◆ Task description
State how many lines of the entries include the string "bulk", please, leaving out everything but the number.

◆ Input data
Calculated properties

crystal  symmetry  system  functional  remark  computed E_gap [eV]
BaFe2Si2(101)  I4/mmm  3.8 Å film  HSE06 hybrid DFT  -  0.00
Ca3Mg3In2  P-62m  -  r2SCAN meta-GGA  -  0.00
PtTa2Te3Se3  Cm  -  HSE06 hybrid DFT  -  0.00
BaAuAl2Ge(100)  I4mm  8.9 Å film  SOGGA  -  0.00
NaInP  P-1  -  r²SCANh  -  1.20
TaMn4Al3(110)  P4/mmm  6.3 Å film  r²SCAN+rVV10  -  0.00
Sc2Ir3Ga(10-10)  P-3m1  3.8 Å film  HSE06 hybrid DFT  doubtful  0.36
Na5HCl4  R-3m  -  HSE06 hybrid DFT  -  4.98
Rh3Ga(111)  Pm-3m  6.6 Å film  HSE12s  -  0.00
AuCu4(110)  I4/mmm  3.8 Å film  GGA-PBEsol  -  0.00
BaI4(010)  P-1  15.7 Å film  r2SCAN meta-GGA  -  1.79
ordered Hf2.5Ti0.5ZrO  I4/mmm  -  HSE06 hybrid DFT  -  0.00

DFT results

SnCuMgLi (space group F-43m); LDA (remark: without LO-TO splitting); highest optical phonon frequency at Γ: 359 cm⁻¹
Cd3MgS4 (space group Pmm2); PBEsol (remark: without LO-TO splitting); highest optical phonon frequency at Γ: 339 cm⁻¹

Calculated properties

Compound & Symmetry & Case & lab value & Functional & Remark & Result \\
\hline
ZrSnS$_2$Se$_2$ & Cm, monoclinic & two-dimensional structure, thickness of 2 layers & - & rev-vdW-DF2 & doubtful & electron work function 6.2 eV \\
HfZrGe2O8 & I-4 & - & - & r²SCAN & doubtful: it includes the strain energy of another functional's geometry & enthalpy of formation -2.9 eV per atom \\
ordered CsK$_{0.5}$Rb$_{0.5}$S$_3$ & Cm, monoclinic & (010) slab, 11.4 Å slab & - & vdW-DF-cx & doubtful: it includes the strain energy of another functional's geometry & surface energy 0.4 J/m² \\
In$_2$GaN$_3$ & P3m1, trigonal & point defect Va$_\text{N}^{0}$ (site 5 of 6), relative to the pure elements, supercell of 36 atoms & - & PET-OMat-S (machine-learned potential) & - & formation energy 0.9 eV \\
ordered Ge$_{0.5}$Si$_{0.5}$O$_2$ & I4$_1$md, tetragonal & - & - & r²SCAN & - & electron effective mass m* 0.36 mₑ \\
FeS & P4/nmm, tetragonal & two-dimensional structure, 1-layer-thick film & - & PBE+D3(BJ) & - & electron work function 4.8 eV \\
FeOCl & Pmmn, orthorhombic & two-dimensional structure, thickness of 3 layers & - & r²SCAN & not the ground state & ionization energy 6.9 eV \\
CuMgS$_2$ & C2/m, monoclinic & (100) slab, 13.3 Å slab & - & RPBE & - & electron work function 5.1 eV \\
WO3 & Pm-3m & - & WO3 (P21/c): bulk modulus 27 GPa & GGA-PBEsol & - & B$_0$ 247 GPa \\
RuNiGe$_2$ & P2$_1$, monoclinic & - & - & GGA-PBE & - & B$_0$ 148 GPa \\
C40 CrSi$_2$ & - & point defect Nb$_\text{Cr}$, 1 in every 9 substituted & - & SevenNet-l3i5 (machine-learned potential) & - & substitution energy 0.4 eV \\
thorite (ThSiO$_4$) & - & (110) slab, 12.6 Å slab & - & LDA & doubtful: it includes the strain energy of another functional's geometry & surface energy 1.4 J/m² \\
ordered Hf$_{0.5}$Zr$_{0.5}$O$_2$ & I$\bar{4}$m2, tetragonal & - & - & MACE-MPA-0 (machine-learned potential) & - & volume 15 Å³/atom \\
Ti$_3$WC$_2$ & Ima2, orthorhombic & point defect Va$_\text{Ti}^{0}$ (site 2 of 2), simulation box of 24 atoms & - & r²SCAN & - & N(E) within ~0.4 eV of E$_F$ 0.539 states/eV per atom \\
laurionite-type HPbOBr & - & (100) slab, 10.9 Å slab & - & LDA & - & calculated E$_g$ (direct) 2.818 eV \\
Hf5Nb3N8 & P2/m & - & - & GGA-PBE & - & N(E) within ~0.4 eV of E$_F$ 0.299 states/eV per atom \\
FeCo$_2$NiB$_2$ & Cm, monoclinic & - & - & LDA & - & N(E) within ~0.4 eV of E$_F$ 0.967 states/eV per atom; electron spin polarization in an energy window around E$_F$ -47.90 %; maximum local spin moment 2.112 μB \\
PtNiSi$_2$ & Pmc2$_1$, orthorhombic & (010) slab, 5.8 Å slab & - & GGA-PBEsol & - & mean nearest-neighbour (NN) spacing 2.301 angstrom; geometric slab thickness excluding atomic radii 4.504 angstrom; min. internuclear distance 2.273 angstrom \\
ordered Ge$_{2.5}$Sn$_{0.5}$N$_4$ & Pm, monoclinic & point defect Va$_\text{N}^{0}$ (site 5 of 8), relative to the pure elements, supercell of 28 atoms & - & r²SCAN & - & formation energy 1.3 eV \\
LiAlO2 & P41212 & (001) surface, 4.7 Å film & - & rigid-ion Morse (force field) & - & surface energy 2.0 J/m² \\
ordered Ga$_{0.75}$Al$_{0.25}$P$_{0.5}$As$_{0.5}$ & Pmm2, orthorhombic & point defect Cd$_\text{Ga}$ (site 1 of 3), with 8.33% cadmium & - & LDA & doubtful & total spin moment per cell 0.003 μB; maximum local spin moment 0.000 μB \\
VSSe & P6$_3$mc, hexagonal & - & - & PBE+D3(BJ) & - & lattice constant a 3.208 angstrom; c-axis lattice parameter 11.82 angstrom \\
α-quartz SiO$_2$ & - & (0001) slab, 12.7 Å slab & SiO2 (quartz, P3121): mean surface energy 0.78 J/m² (powder) & GGA-PBEsol & - & surface energy 2.4 J/m² \\
TiO$_2$-II & Pbcn, orthorhombic & (100) slab, 9.1 Å slab & TiO2 (phase not stated): ionisation energy 7.3 eV & GGA-PBEsol & - & ionization energy 7.8 eV \\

When V₂CrNi₆ (C2/m) is calculated with r2SCAN, the mean Bader charge on vanadium atoms is 1.06 e, the mean Bader charge on chromium atoms is 0.57 e and the mean Bader charge on nickel atoms is -0.45 e.
When HfTi₂AlN (P4/mmm) is calculated with r2SCAN, the mean Bader charge on hafnium atoms is 1.06 e, the mean Bader charge on titanium atoms is 1.10 e, the mean Bader charge on aluminum atoms is -1.19 e and the mean Bader charge on nitrogen atoms is -2.07 e.
We ran r2SCAN on BaAsTeO₆ (P312) and found that its mean Bader charge on barium atoms is 1.71 e, its mean Bader charge on arsenic atoms is 2.82 e, its mean Bader charge on tellurium atoms is 2.77 e and its mean Bader charge on oxygen atoms is -1.22 e.
When C₁₃H₇Cl₃O₃ (P-1) is calculated with r2SCAN+rVV10, the mean Bader charge on carbon atoms is 0.26 e, the mean Bader charge on hydrogen atoms is 0.08 e, the mean Bader charge on oxygen atoms is -1.17 e and the mean Bader charge on chlorine atoms is -0.15 e.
First-principles data

crystal  space group  theory  remark  bulk modulus [GPa]
Pd2AgZn  #123  MACE-MPA-0 (machine-learned potential)  -  120
KBa2BiO5  #71  GGA-PBEsol  -  75
AlGaSnI6  #146  SevenNet-0+D3(BJ) (machine-learned potential)  -  13
Sr2AuAs  #160  PET-MAD-S 1.6 (machine-learned potential)  -  35
Mg2SeTe  R-3m  GGA-PBEsol  -  56
Ga3Al2BP6  #156  PET-OMat-S (machine-learned potential)  -  85
Ga2Al3As5  Imm2  GGA-PBEsol  -  71
Tl5Br3I2  C2/m  GGA-PBEsol  -  17
Cd2Zn2SeTe3  #25  GGA-PBEsol  -  48
V2Cu5Pd  #21  GGA-PBEsol  not the ground state  172
Lu2TiNbGe2  #115  HSE  -  107
TiVRu2N2  Imm2  PET-OMAD-S (machine-learned potential)  doubtful: the cell is unstable against strain in DFT  242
DFT (PBEsol) gives Te3MoO12 in P4/mmm a volume of 13.5 Å³/atom.

DFT (PBEsol) gives CdMg2ZnS3Se in Cm (+2.4% biaxial strain in the (001) plane, other dimensions held) a hole mass (harmonic mean over directions) of 0.461 m_e, an energy relative to the unstrained cell of 9.567 meV/atom and a mean in-plane stress, positive in tension of 2.836 GPa.

PET-OMat-S (machine-learned potential) predicts that Li4SiGeO6 in Cm, No. 8 (ε_[001] = +2.4%, uniaxial) has a volume of 10.7 Å³/atom.

RPBE gives Ti2TaVSi4 in Pmmm, No. 47 (ε_[100] = +2.4%, uniaxial) a density of states within about 0.2 eV of the Fermi level of 0.595 states/eV per atom.

PBE+U predicts that Ni5CrO8 in R-3m, No. 166 has a lattice constant a of 5.852 Å and a lattice constant c of 14.73 Å.

DFT (PBEsol) gives Sc3Y2N5 in I4/mmm a density of 5.072 g/cm³, a mean distance to the nearest neighbour of 2.238 Å, a lattice constant a of 3.294 Å, a lattice constant c of 23.10 Å and a mean distance from the Y site to its 6 nearest neighbours of 2.365 Å.

DFT (PBE) predicts that an atomically thin sheet of tungsten disulfide has a computed smallest direct gap of 1.817 eV.

DFT (PBEsol) predicts that SnO2 in C2221 (remark: without LO-TO splitting) has a top optical phonon of 908 cm-1. When SnO2 (rutile, P42/mnm) is measured, the highest zone-centre phonon is 779.2 cm⁻¹ (powder, Raman).

DFT (PBEsol) predicts that Hf2Ge3O10 in C2/m, No. 12 has a density of 7.619 g/cm³, a mean distance to the nearest neighbour of 1.918 Å, a lattice constant a of 9.830 Å, a lattice constant b of 5.014 Å, a lattice constant c of 7.625 Å and a β of the conventional cell of 121.5 °.

DFT (PBE) gives Ga2ScAlO6 in R3, No. 146 an energy of formation of -2.51 eV/atom.

DFT (PBEsol) predicts that Pb2HfZrO6 in P4/mmm, No. 123 (pressurized to 4 GPa) (remark: doubtful) has a hole mass (harmonic mean over directions) of 0.447 m_e.

rigid-ion Morse (force field) gives ZnO in F-43m (+1.6% uniaxial strain along [111]) an energy relative to the unstrained cell of 1.704 meV/atom and a uniaxial stress, positive in tension of 2.970 GPa.

HSE06 hybrid DFT gives Ge3Si5 in R3m, No. 160 (at the lattice parameters of Sn3Si5) a computed smallest direct gap of 0.595 eV.

PBE0@PBE gives yttrium zirconate in Fd-3m, No. 227 ((001) plane strained biaxially by -2.4%) a computed smallest direct gap of 5.175 eV.

DFT (PBE) predicts that SrPbTi2O6 in Imm2 (+1.5% uniaxial strain along [001]) has a mean electron mass of 0.87 m_e.

DFT (PBE) gives MnSnSe3 in R3, No. 146 (AFM, alternating (0001) planes) a density of states within about 0.2 eV of the Fermi level of 0.411 states/eV per atom, a spin polarisation near the Fermi level of -30.34 %, a largest spin moment on one atom of 4.043 μB and an energy relative to the ferromagnetic start of 47.65 meV per Mn atom.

Calculated properties

Formula	Symmetry	System	Theory	Remark	Result	experiment
InGaAl8As4P6	Pm	-1.5% biaxial strain in the (001) plane	GLLB-SC	-	hole mass (harmonic mean over directions) 0.334 m_e	-
rhombohedral MgZn6S7	R3m, No. 160	-	GGA-PBEsol	-	calculated band gap 2.2 eV	-
rhombohedral Sc2In2AlN5	R3m, No. 160	external pressure of 20 GPa	PET-OMat-S (machine-learned potential)	-	volume 11 Å³ per atom	-
In4TeSeS2	P1	-	PBEsol0	-	calculated smallest direct gap 2.001 eV	-
orthorhombic BaScAuTe3	Cmcm, No. 63	(001) plane strained biaxially by -1.6%	HSE06	-	longest distance from Sc to its first shell of neighbours 3.038 Å; strain normal to the (001) plane 0.876 %	-
monoclinic ZrSn3Te8	Cm, No. 8	-	r²SCAN+D3(BJ)	-	formation energy -0.3 eV per atom	-
ScHSSe	Cmc21	-	HSE06+D3(BJ)	-	calculated band gap 1.9 eV	-
monoclinic Al2B4As3PSb2	Cm, No. 8	uniaxial [010] strain of -3%	PET-OMat-S (machine-learned potential)	-	volume 18 Å³ per atom	-
orthorhombic Ca2BiI	Imma, No. 74	-	GGA-PBEsol	doubtful: the gap is so narrow that the bands may be inverted	hole mass (harmonic mean over directions) 0.178 m_e	-
monoclinic ScTaCoSi2	C2/m, No. 12	external pressure of 4 GPa	AM05	-	calculated band gap 0.0 eV	-
monoclinic Ca2Au2Ga3Al	Cm, No. 8	external pressure of 8 GPa	r²SCAN	-	longest distance from Au to its first shell of neighbours 3.049 Å; change in volume -8.102 %	-
rhombohedral Sc2GaAl3	R-3m, No. 166	-	HSE06	-	density of states within about 0.2 eV of the Fermi level 0.426 states/eV per atom; shear modulus (Hill average) 72.89 GPa; Young's modulus (Hill average) 173.4 GPa; elastic constant C11 189.6 GPa; elastic constant C12 43.08 GPa; elastic constant C13 48.14 GPa	-
V3Pd2Pt	P4/mmm	+2.4% uniaxial strain along [110], other dimensions held	TPSS	-	density of states within about 0.2 eV of the Fermi level 0.917 states/eV per atom	-
tetragonal Y6In3O2	I4/mmm, No. 139	(001) plane strained biaxially by +0.8%	MACE-MPA-0 (machine-learned potential)	-	volume 25 Å³ per atom	-
rutile TiO2	P42/mnm	-	SevenNet-l3i5 (machine-learned potential)	-	formation energy -3.0 eV per atom	formation enthalpy = -945 kJ/mol (rutile, 298.15 K)
Co2Si-type dinickel germanide	-	-	GGA-PBEsol	-	volume 11 Å³ per atom	-
B27-titanium monoboride	-	(010) plane strained biaxially by -1.2%	rVV10	-	volume 10 Å³ per atom	unstrained TiB (Pnma): volume = 10.67 Å³/atom (diffraction)
CoAlGe	P4/nmm	-	GGA-PBEsol	-	density 6.335 g/cm³; mean distance to the nearest neighbour 2.446 Å; lattice constant a 3.884 Å; lattice constant c 5.511 Å; mean distance from the Al site to its 10 nearest neighbours 2.637 Å	-
IrNi3Cu2	P-3m1	-	HSE06	doubtful	volume 12 Å³ per atom	-
cubic silver tetracyanoborate	P-43m, No. 215	-	vdW-DF-cx	-	volume 19 Å³ per atom	-
orthorhombic CaIrPd	Imma, No. 74	-	HISS	-	calculated band gap 0.0 eV	-
Pt5ZnSi	P4/mmm	-	HISS+SOC	-	volume 15 Å³ per atom	-
tetragonal Sc5PSe4	I4/m, No. 87	external pressure of 8 GPa	SG4	-	calculated band gap 0.0 eV	-
cubic Fe2MnNi	Fm-3m, No. 225	constrained to the Fe2MnPt lattice	GGA-PBEsol	-	magnetic moment 2.1 μB per atom	-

◆ Written response
2